| I am an indie hacker and have been launching my products on Product Hunt. Like many of you here, my experience with PH sucked: Lots of bots. Hard to compete. There's also been many new launch platforms coming up, but all of them make you compete for upvotes. Ugh. So I have been working on something different: https://saascurate.com/ It's a community-driven platform where indie hackers and SaaS founders help each other grow their products. The idea is simple - list your product, engage with other founders, gain exposure and social proof. No upvote system. It's hard and expensive to turn a side project into a viable business, especially for solo makers, so my longterm vision is to be able to help founders grow their products in lots of different ways, like helping with cold outreach, partnerships and other channels. I know there are a lot of "list your product and forget" platforms, so I am trying to build something different – where the community helps each other grow. Let me know what you think! I'd love to hear your thoughts and see if this platform can help you grow your products. |
What you've actually created here is an advertising platform that helps indie hackers and startups get in front of... other bootstrappers. This is a limited audience, in size, in scope, and in available spend.
If you want to build a community, you may be better off with a Discord server and spreading through word of mouth - or something more personalized and closed like Inbox Startup if you want to monetize it. If you want to sit in the middle of the indie hacker community and collect fees on featured slots, you've got find a way to sell access to an audience that's worth $9. You're competing with product sites which are free and ad networks that give you very fine grained targeting of a wide range of audiences.

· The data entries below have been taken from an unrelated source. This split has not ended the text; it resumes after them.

Simulation summary

[r²SCAN+U] LiFePO5 in C2/m: calculated energy gap = 2.0 eV
[HSEsol] RaBaTe2 in P4/mmm: calculated energy gap = 1.5 eV
[HSE06] BaNiC2 in P4/nmm: calculated energy gap = 0.9 eV
[HSEsol] NbS4 in P-1: calculated energy gap = 1.4 eV
[r²SCAN+U] Mg3V2O5 in C2/m: calculated energy gap = 2.4 eV
[r2SCAN] Ag2RuO4 in Fd-3m: calculated energy gap = 0.1 eV
[HSE06] BiSb in Pnma: calculated energy gap = 0.0 eV
[PBE] Bi3O3ClF2 in P4/nmm: calculated energy gap = 2.5 eV
[HSE06] tin(II) oxide in Cmce: calculated energy gap = 2.0 eV; vs experiment: SnO (P4/nmm): band gap = 0.7 eV (indirect, optical absorption)
[GW (G0W0@r²SCAN)] ordered In0.5Ga0.5Se in R3m: calculated energy gap = 1.5 eV
[PBE] MnFeCo2 in Fm-3m: calculated energy gap = 0.0 eV
[HSE06] orthorhombic strontium zirconium trioxide in Pnma: calculated energy gap = 5.3 eV
[DD-r²SCANH] Mg3Sc2Si3O12 in Ia-3d: calculated energy gap = 8.2 eV
[r2SCAN] CuTi3S6 in P-3m1: calculated energy gap = 0.0 eV
[HSE06] Tl3(SO4)F in Fm-3m: calculated energy gap = 3.5 eV
[HSE06] NaGaH3 in C2/m: calculated energy gap = 3.8 eV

Task: estimate the r2SCAN+rVV10 result for a Cl atom (in Cl2Si; bonded to Si; one of 2 alike) of reacted SiCl2 (inserted into a surface Si-Si bond) on H-terminated Si(100)-(2×1) (one H per dimer atom) (coverage = 0.85/nm2) (remark: other products may be lower).
Answer: bond length Cl-Si 2.09 Å and height above the adsorbate-free surface's top heavy atom 2.4 Å

Task: estimate the r2SCAN+rVV10 result for a Cl atom (in C3H8ClOSi; bonded to Si) of the adsorbed product of the step O-Si(nPr)Cl2* + H2O → O-Si(nPr)Cl(OH)* + HCl (earlier: Si(nPr)Cl3 binds at O-H and loses Cl as HCl) on OH-terminated α-cristobalite SiO2(101) bearing 4.9 single Si–OH groups per square nanometer (coverage = 0.61/nm2) (remark: the product may have lower forms).
Answer: bond length Cl-Si 2.06 Å and height above the adsorbate-free surface's top heavy atom 1.8 Å

Q: What does r2SCAN+rVV10 give for a Cl atom (bonded to Si, and to Zn of the surface) of intact adsorbed SiH2Cl2 on clean a-InGaZnO4 slab (coverage = 0.86/nm2) (remark: one small patch, and a learned potential made the glass; at best metastable, as a reacted form is lower)?
A: The bond length Cl-Si is 2.10 Å, the bond length Cl-Zn (to the surface) is 2.53 Å and the height above the adsorbate-free surface's top heavy atom is 0.6 Å.

Q: What does r2SCAN+rVV10 give for a Cl atom (bonded to Si of the surface; one of 2 alike) of reacted Si2Cl6 (split into Cl4Si2 (on Ni and Si) and 2 × Cl (on Si)) on pristine (010) facet of Pnma NiSi (smallest lattice constant b) (coverage = 0.89/nm2) (remark: the thin slab distorts; the surface is metastable, as it has a lower form; other products may be lower)?
A: The bond length Cl-Si (to the surface) is 2.14 Å and the height above the adsorbate-free surface's top heavy atom is 1.8 Å.

Task: estimate the r2SCAN+rVV10 result for a Cl atom (bonded to Si; one of 2 alike) of intact adsorbed Si2Cl6 on pristine rhodium (111) substrate (coverage = 1.01/nm2) (remark: at best metastable, as a reacted form is lower).
Answer: bond length Cl-Si 2.06 Å and height above the adsorbate-free surface's top heavy atom 5.2 Å

Task: estimate the r2SCAN+rVV10 result for a Cl atom (bonded to Si, and to Ir of the surface; one of 3 alike) of intact adsorbed SiCl4 on bare Ir(111) (coverage 0.98 per nm²) (remark: at best metastable, as a reacted form is lower).
Answer: bond length Cl-Si 2.35 Å, bond length Cl-Ir (to the surface) 2.42 Å and height above the adsorbate-free surface's top heavy atom 2.5 Å

Task: estimate the r2SCAN+rVV10 result for a Cl atom (in ClSi; bonded to Si) of reacted SiCl4 (split into ClSi (on W) and 3 × Cl (on W)) on bare W(110) (coverage 0.88 per nm²) (remark: other products may be lower).
Answer: bond length Cl-Si 2.05 Å and height above the adsorbate-free surface's top heavy atom 3.9 Å

Task: estimate the r2SCAN+rVV10 result for a Cl atom (in Cl3Si; bonded to Si; one of 3 alike) of reacted SiCl4 (split into Cl3H2NSi (with NH2 from the slab, with no bond to the surface) and Cl (on Al)) on AlN(0001) with NH3 adsorbed on a quarter of the first-layer Al atoms and NH2 on all the others (coverage = 1.00/nm2) (remark: the slab has an unscreened polarization field; other products may be lower).
Answer: bond length Cl-Si 2.03 Å and height above the adsorbate-free surface's top heavy atom 5.8 Å

Task: estimate the r2SCAN+rVV10 result for a Cl atom (bonded to Si, and to Mo of the surface; one of 3 alike) of intact adsorbed SiHCl3 on pristine molybdenum (110) substrate (coverage = 0.89/nm2) (remark: at best metastable, as a reacted form is lower).
Answer: bond length Cl-Si 2.05 Å, bond length Cl-Mo (to the surface) 2.77 Å and height above the adsorbate-free surface's top heavy atom 2.8 Å

Task: estimate the r2SCAN+rVV10 result for a Cl atom (bonded to Si, and to Ti of the surface) of intact adsorbed SiMe3Cl on clean TiN(100) slab (coverage = 0.86/nm2) (remark: at best metastable, as a reacted form is lower).
Answer: bond length Cl-Si 2.11 Å, bond length Cl-Ti (to the surface) 2.80 Å and height above the adsorbate-free surface's top heavy atom 2.7 Å

Task: estimate the r2SCAN+rVV10 result for a Cl atom (in ClH2Si; bonded to Si) of the adsorbed product of the step SiH2Cl2 → SiH2Cl* + Cl* on pristine copper (111) substrate (coverage = 1.14/nm2) (remark: the product may have lower forms).
Answer: bond length Cl-Si 2.12 Å and height above the adsorbate-free surface's top heavy atom 2.8 Å

Q: What does r2SCAN+rVV10 give for a Cl atom (in Cl5Si2; bonded to Si; one of 5 alike) of reacted Si2Cl6 (split into Cl5Si2 (on Ni) and Cl (on Al and Ni)) on bare NiAl(110) (coverage 1.08 per nm²) (remark: other products may be lower)?
A: The bond length Cl-Si is 2.05 Å and the height above the adsorbate-free surface's top heavy atom is 3.5 Å.

Task: estimate the r2SCAN+rVV10 result for a Cl atom (bonded to Si and Co of the surface) of reacted Si2Cl6 (split into Cl5Si2 (on Co) and Cl (on Co and Si)) on bare CoSi2(111), ending in a Si-Co-Si trilayer (coverage 0.91 per nm²) (remark: other products may be lower).
Answer: bond length Cl-Si (to the surface) 2.17 Å, bond length Cl-Co (to the surface) 2.35 Å and height above the adsorbate-free surface's top heavy atom 1.7 Å

Q: What does r2SCAN+rVV10 give for a Cl atom (bonded to Si; one of 2 alike) of intact adsorbed SiCl2 on β-Si3N4 (0001) with surface densities of 6.0 nm⁻² for NH2 and 6.0 nm⁻² for NH (coverage = 0.67/nm2) (remark: at best metastable, as a reacted form is lower)?
A: The bond length Cl-Si is 2.17 Å and the height above the adsorbate-free surface's top heavy atom is 2.5 Å.

Q: What does r2SCAN+rVV10 give for a Cl atom (in Cl2HSi; bonded to Si, and to Ta of the surface; one of 2 alike) of reacted SiHCl3 (split into Cl2HSi (on Ta) and Cl (on Ta)) on uncovered, distorted (100) face of TaN in its cubic phase (coverage = 0.65/nm2) (remark: the thin slab distorts; the surface is metastable, as it has a lower form; other products may be lower)?
A: The bond length Cl-Si is 2.22 Å, the bond length Cl-Ta (to the surface) is 2.67 Å and the height above the adsorbate-free surface's top heavy atom is 2.0 Å.

Task: estimate the r2SCAN+rVV10 result for a Cl atom (bonded to Si; one of 2 alike) of gaseous dichlorosilane (SiH2Cl2) (free gas-phase molecule).
Answer: bond length Cl-Si 2.04 Å

Task: estimate the r2SCAN+rVV10 result for a Cl atom (bonded to Si, and to Ru of the surface) of intact adsorbed SiMe3Cl on pristine ruthenium (0001) substrate (coverage = 0.99/nm2) (remark: at best metastable, as a reacted form is lower).
Answer: bond length Cl-Si 2.14 Å, bond length Cl-Ru (to the surface) 2.54 Å and height above the adsorbate-free surface's top heavy atom 2.6 Å

Task: estimate the r2SCAN+rVV10 result for a Cl atom (in ClH2Si; bonded to Si) of reacted SiH2Cl2 (split into ClH2Si (on Ge) and Cl (on Ge)) on clean Ge(100)-p(2×2) with buckled dimers (coverage = 0.78/nm2) (remark: other products may be lower).
Answer: bond length Cl-Si 2.08 Å and height above the adsorbate-free surface's top heavy atom 1.5 Å

Q: What does r2SCAN+rVV10 give for a Cl atom (in Cl2Si; bonded to Si, and to Co of the surface) of reacted Si2Cl6 (split into Cl3Si2 (on Co) and 3 × Cl (on Co)) on bare Co(0001) (coverage 1.19 per nm²) (remark: other products may be lower)?
A: The bond length Cl-Si is 2.14 Å, the bond length Cl-Co (to the surface) is 2.58 Å and the height above the adsorbate-free surface's top heavy atom is 2.6 Å.

Q: What does r2SCAN+rVV10 give for a Cl atom (bonded to Si; one of 2 alike) of intact adsorbed SiHCl3 on clean (0001)-oriented α-Al2O3 surface (coverage = 0.73/nm2) (remark: at best metastable, as a reacted form is lower; a bond of the surface opens)?
A: The bond length Cl-Si is 2.05 Å and the height above the adsorbate-free surface's top heavy atom is 3.2 Å.

Task: estimate the r2SCAN+rVV10 result for a Cl atom (bonded to Si; accepting an H bond from O) of intact adsorbed SiCl4 on hydroxylated monoclinic HfO2(-111), with 2.3 terminal OH and 2.3 bridging OH per nm² (coverage 0.76 per nm²) (remark: at best metastable, as a reacted form is lower).
Answer: bond length Cl-Si 2.20 Å, hydrogen-bond length from H to its acceptor (accepted from O) 2.22 Å and height above the adsorbate-free surface's top heavy atom 2.0 Å

Q: What does r2SCAN+rVV10 give for a Cl atom (bonded to Si, and to Mg of the surface) of intact adsorbed SiMe3Cl on clean MgO(100) slab (coverage = 0.71/nm2) (remark: at best metastable, as a reacted form is lower)?
A: The bond length Cl-Si is 2.10 Å, the bond length Cl-Mg (to the surface) is 2.82 Å and the height above the adsorbate-free surface's top heavy atom is 2.8 Å.

Q: What does r2SCAN+rVV10 give for a Cl atom (in Cl3Si; bonded to Si; one of 3 alike) of reacted SiCl4 (split into Cl3Si (on As) and Cl (on Ga)) on clean GaAs(110) slab (coverage = 0.74/nm2) (remark: other products may be lower)?
A: The bond length Cl-Si is 2.06 Å and the height above the adsorbate-free surface's top heavy atom is 1.6 Å.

{"formula": "Mn3RhPt4", "sg": "No. 65", "xc": "r²SCAN with spin-orbit coupling, self-consistent", "K (self-consistent r2SCAN+SOC) [MJ/m³]": 1.45, "MCA energy per magnetic atom calculated self-consistently with r²SCAN [meV]": 0.352}
{"formula": "LiMnBi", "sg": "No. 129", "xc": "r²SCAN with spin-orbit coupling, self-consistent", "K (self-consistent r2SCAN+SOC) [MJ/m³]": 6.33, "MCA energy per magnetic atom calculated self-consistently with r²SCAN [meV]": 2.644}
{"formula": "VCo2IrH", "sg": "No. 131", "xc": "r²SCAN with spin-orbit coupling, self-consistent", "K (self-consistent r2SCAN+SOC) [MJ/m³]": 1.43, "MCA energy per magnetic atom calculated self-consistently with r²SCAN [meV]": 0.150}
{"formula": "RbRuBr6", "sg": "No. 166", "xc": "r²SCAN with spin-orbit coupling, self-consistent", "K (self-consistent r2SCAN+SOC) [MJ/m³]": 1.75, "MCA energy per magnetic atom calculated self-consistently with r²SCAN [meV]": 2.685}
{"formula": "Cs2FeAuF6", "sg": "No. 123", "xc": "r²SCAN with spin-orbit coupling, self-consistent", "K (self-consistent r2SCAN+SOC) [MJ/m³]": -0.13, "MCA energy per magnetic atom calculated self-consistently with r²SCAN [meV]": -0.147}
{"formula": "K3Mn2OsH9", "sg": "R-3m", "xc": "r²SCAN with spin-orbit coupling, self-consistent", "K (self-consistent r2SCAN+SOC) [MJ/m³]": -3.09, "MCA energy per magnetic atom calculated self-consistently with r²SCAN [meV]": -1.906}
{"formula": "CoIr", "sg": "No. 123", "xc": "r²SCAN with spin-orbit coupling, self-consistent", "K (self-consistent r2SCAN+SOC) [MJ/m³]": 6.90, "MCA energy per magnetic atom calculated self-consistently with r²SCAN [meV]": 1.087}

People go to sites like PH to be surprised and delighted by interesting new products. Even if the upvote system is borked, users have some faith in the wisdom of the crowd and the PH brand. Why would I, as a user, want to see a list of "everyone who had $9 to give to Filip today" over a list of "products other indie hackers thought were cool?"
Finally, a very diligent user might look at 20 products a day on a site like PH or this one. Let's say you sell out your top 20 feature slots every day. That caps you at $66K gross revenue per year... unless you raise your prices.